- Work order: The text on short read quality and trimming uses curl to download several files. List the web address given in each of those curl commands.

7. Short read quality and trimming

Learning objectives:

  • Install software (fastqc, multiqc) via conda
  • download data
  • visualize read quality
  • quality filter and trim reads

Start up a Jetstream m1.medium or larger as per Jetstream startup instructions.


You should now be logged into your Jetstream computer! You should see something like this

titus@js-17-71:~$ 

7.1. Getting started

Change to your home directory:

cd ~/

and install FastQC, MultiQC, and trimmomatic:

conda install -y fastqc multiqc trimmomatic

7.2. Data source

Make a “data” directory:

cd ~/
mkdir -p data
cd data

and download download some data from the Schurch et al, 2016 yeast RNAseq study:

curl -L https://osf.io/5daup/download -o ERR458493.fastq.gz
curl -L https://osf.io/8rvh5/download -o ERR458494.fastq.gz
curl -L https://osf.io/2wvn3/download -o ERR458495.fastq.gz
curl -L https://osf.io/xju4a/download -o ERR458500.fastq.gz
curl -L https://osf.io/nmqe6/download -o ERR458501.fastq.gz
curl -L https://osf.io/qfsze/download -o ERR458502.fastq.gz

Let’s make sure we downloaded all of our data using md5sum. An md5sum hash is a fingerprint that lets you compare with the original file. Some sequencing facilities will provide a file containing md5sum hashes for the files being delivered to you. By comparing your md5sum with the original md5sum generated by the sequencing facility, you can make sure you have downloaded your files completely. If there was a disruption that occurred during the download process, not all the bytes of the file will be transferred properly and you will likely be missing some of your sequences.

md5sum *.fastq.gz

You should see this:

2b8c708cce1fd88e7ddecd51e5ae2154  ERR458493.fastq.gz
36072a519edad4fdc0aeaa67e9afc73b  ERR458494.fastq.gz
7a06e938a99d527f95bafee77c498549  ERR458495.fastq.gz
107aad97e33ef1370cb03e2b4bab9a52  ERR458500.fastq.gz
fe39ff194822b023c488884dbf99a236  ERR458501.fastq.gz
db614de9ed03a035d3d82e5fe2c9c5dc  ERR458502.fastq.gz

To check whether your md5sum hashes match with a file containing md5sum hashes:

md5sum *.fastq.gz > md5sum.txt
md5sum -c err_md5sum.txt

(First we’re creating a file containing md5sum of the files, then checking it. In reality, you wouldn’t be making this file to check. The facility would be creating it for you.)

- Source material:
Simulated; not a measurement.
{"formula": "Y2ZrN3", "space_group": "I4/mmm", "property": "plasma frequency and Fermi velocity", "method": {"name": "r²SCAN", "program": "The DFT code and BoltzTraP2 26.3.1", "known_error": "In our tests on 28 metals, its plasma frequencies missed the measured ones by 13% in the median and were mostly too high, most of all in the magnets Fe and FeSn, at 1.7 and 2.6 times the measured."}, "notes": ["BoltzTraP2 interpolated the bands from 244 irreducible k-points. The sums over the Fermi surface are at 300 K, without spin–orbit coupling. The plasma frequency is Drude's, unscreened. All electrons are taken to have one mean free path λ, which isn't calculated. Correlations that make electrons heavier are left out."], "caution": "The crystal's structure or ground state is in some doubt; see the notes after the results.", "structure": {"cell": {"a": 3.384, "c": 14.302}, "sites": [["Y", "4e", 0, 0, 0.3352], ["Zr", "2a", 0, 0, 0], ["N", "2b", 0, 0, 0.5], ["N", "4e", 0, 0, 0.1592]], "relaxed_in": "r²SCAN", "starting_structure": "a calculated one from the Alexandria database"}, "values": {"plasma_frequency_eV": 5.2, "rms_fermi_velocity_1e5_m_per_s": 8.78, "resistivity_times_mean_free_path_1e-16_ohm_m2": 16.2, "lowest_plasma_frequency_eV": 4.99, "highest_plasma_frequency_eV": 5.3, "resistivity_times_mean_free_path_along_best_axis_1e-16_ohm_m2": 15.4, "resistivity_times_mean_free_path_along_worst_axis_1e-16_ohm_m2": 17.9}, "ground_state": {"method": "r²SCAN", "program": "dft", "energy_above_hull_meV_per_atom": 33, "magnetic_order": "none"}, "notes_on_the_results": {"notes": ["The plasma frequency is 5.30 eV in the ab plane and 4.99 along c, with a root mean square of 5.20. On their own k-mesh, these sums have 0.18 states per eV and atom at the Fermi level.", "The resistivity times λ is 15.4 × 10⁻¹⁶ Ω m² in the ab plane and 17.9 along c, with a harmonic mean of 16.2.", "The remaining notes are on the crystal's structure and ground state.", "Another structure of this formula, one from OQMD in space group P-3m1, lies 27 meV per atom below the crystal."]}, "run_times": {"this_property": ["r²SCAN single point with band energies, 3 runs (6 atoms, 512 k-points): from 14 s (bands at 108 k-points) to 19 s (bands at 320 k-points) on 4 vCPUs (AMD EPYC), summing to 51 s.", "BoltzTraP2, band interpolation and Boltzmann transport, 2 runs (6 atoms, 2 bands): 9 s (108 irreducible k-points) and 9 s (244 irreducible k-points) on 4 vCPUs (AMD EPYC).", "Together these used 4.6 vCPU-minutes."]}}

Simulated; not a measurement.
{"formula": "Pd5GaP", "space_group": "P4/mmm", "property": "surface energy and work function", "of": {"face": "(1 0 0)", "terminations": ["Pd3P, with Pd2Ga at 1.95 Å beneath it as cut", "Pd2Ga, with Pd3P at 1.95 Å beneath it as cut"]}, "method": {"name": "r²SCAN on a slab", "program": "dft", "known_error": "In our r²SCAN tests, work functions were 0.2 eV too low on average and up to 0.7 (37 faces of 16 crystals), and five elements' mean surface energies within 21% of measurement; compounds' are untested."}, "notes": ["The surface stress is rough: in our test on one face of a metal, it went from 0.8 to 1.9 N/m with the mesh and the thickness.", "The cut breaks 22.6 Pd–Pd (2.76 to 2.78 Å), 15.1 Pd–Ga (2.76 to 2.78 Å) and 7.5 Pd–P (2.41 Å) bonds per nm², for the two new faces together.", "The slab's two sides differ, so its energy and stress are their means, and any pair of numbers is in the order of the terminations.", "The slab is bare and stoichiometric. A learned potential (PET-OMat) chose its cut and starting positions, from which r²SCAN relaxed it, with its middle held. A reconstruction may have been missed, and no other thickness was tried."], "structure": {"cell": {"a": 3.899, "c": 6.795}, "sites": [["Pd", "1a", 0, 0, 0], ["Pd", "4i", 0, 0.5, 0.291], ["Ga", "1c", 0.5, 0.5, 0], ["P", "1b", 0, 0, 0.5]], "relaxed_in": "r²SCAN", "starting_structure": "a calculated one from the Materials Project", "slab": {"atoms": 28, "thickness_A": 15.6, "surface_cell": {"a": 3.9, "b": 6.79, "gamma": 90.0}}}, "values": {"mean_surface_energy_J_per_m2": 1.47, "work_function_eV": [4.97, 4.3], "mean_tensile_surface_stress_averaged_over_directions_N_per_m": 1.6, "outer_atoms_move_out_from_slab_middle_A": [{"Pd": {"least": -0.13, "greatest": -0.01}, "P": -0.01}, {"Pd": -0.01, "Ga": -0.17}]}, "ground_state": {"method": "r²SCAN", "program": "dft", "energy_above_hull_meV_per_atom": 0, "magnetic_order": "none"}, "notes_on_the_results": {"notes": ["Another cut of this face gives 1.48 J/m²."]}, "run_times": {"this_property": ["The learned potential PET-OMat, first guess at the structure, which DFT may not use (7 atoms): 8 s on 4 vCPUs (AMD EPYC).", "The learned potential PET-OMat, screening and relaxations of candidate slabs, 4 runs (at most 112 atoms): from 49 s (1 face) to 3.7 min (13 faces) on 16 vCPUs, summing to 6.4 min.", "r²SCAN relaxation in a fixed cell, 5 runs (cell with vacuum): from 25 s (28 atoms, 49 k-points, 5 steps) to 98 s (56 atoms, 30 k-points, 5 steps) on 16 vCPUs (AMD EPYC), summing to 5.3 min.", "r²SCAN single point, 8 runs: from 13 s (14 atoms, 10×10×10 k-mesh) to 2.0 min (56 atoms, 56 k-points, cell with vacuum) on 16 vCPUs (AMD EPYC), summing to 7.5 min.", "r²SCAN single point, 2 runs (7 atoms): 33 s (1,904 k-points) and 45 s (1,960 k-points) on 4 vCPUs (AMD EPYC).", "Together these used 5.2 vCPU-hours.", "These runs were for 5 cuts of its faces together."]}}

- Reply:
- https://osf.io/5daup/download
- https://osf.io/8rvh5/download
- https://osf.io/2wvn3/download
- https://osf.io/xju4a/download
- https://osf.io/nmqe6/download
- https://osf.io/qfsze/download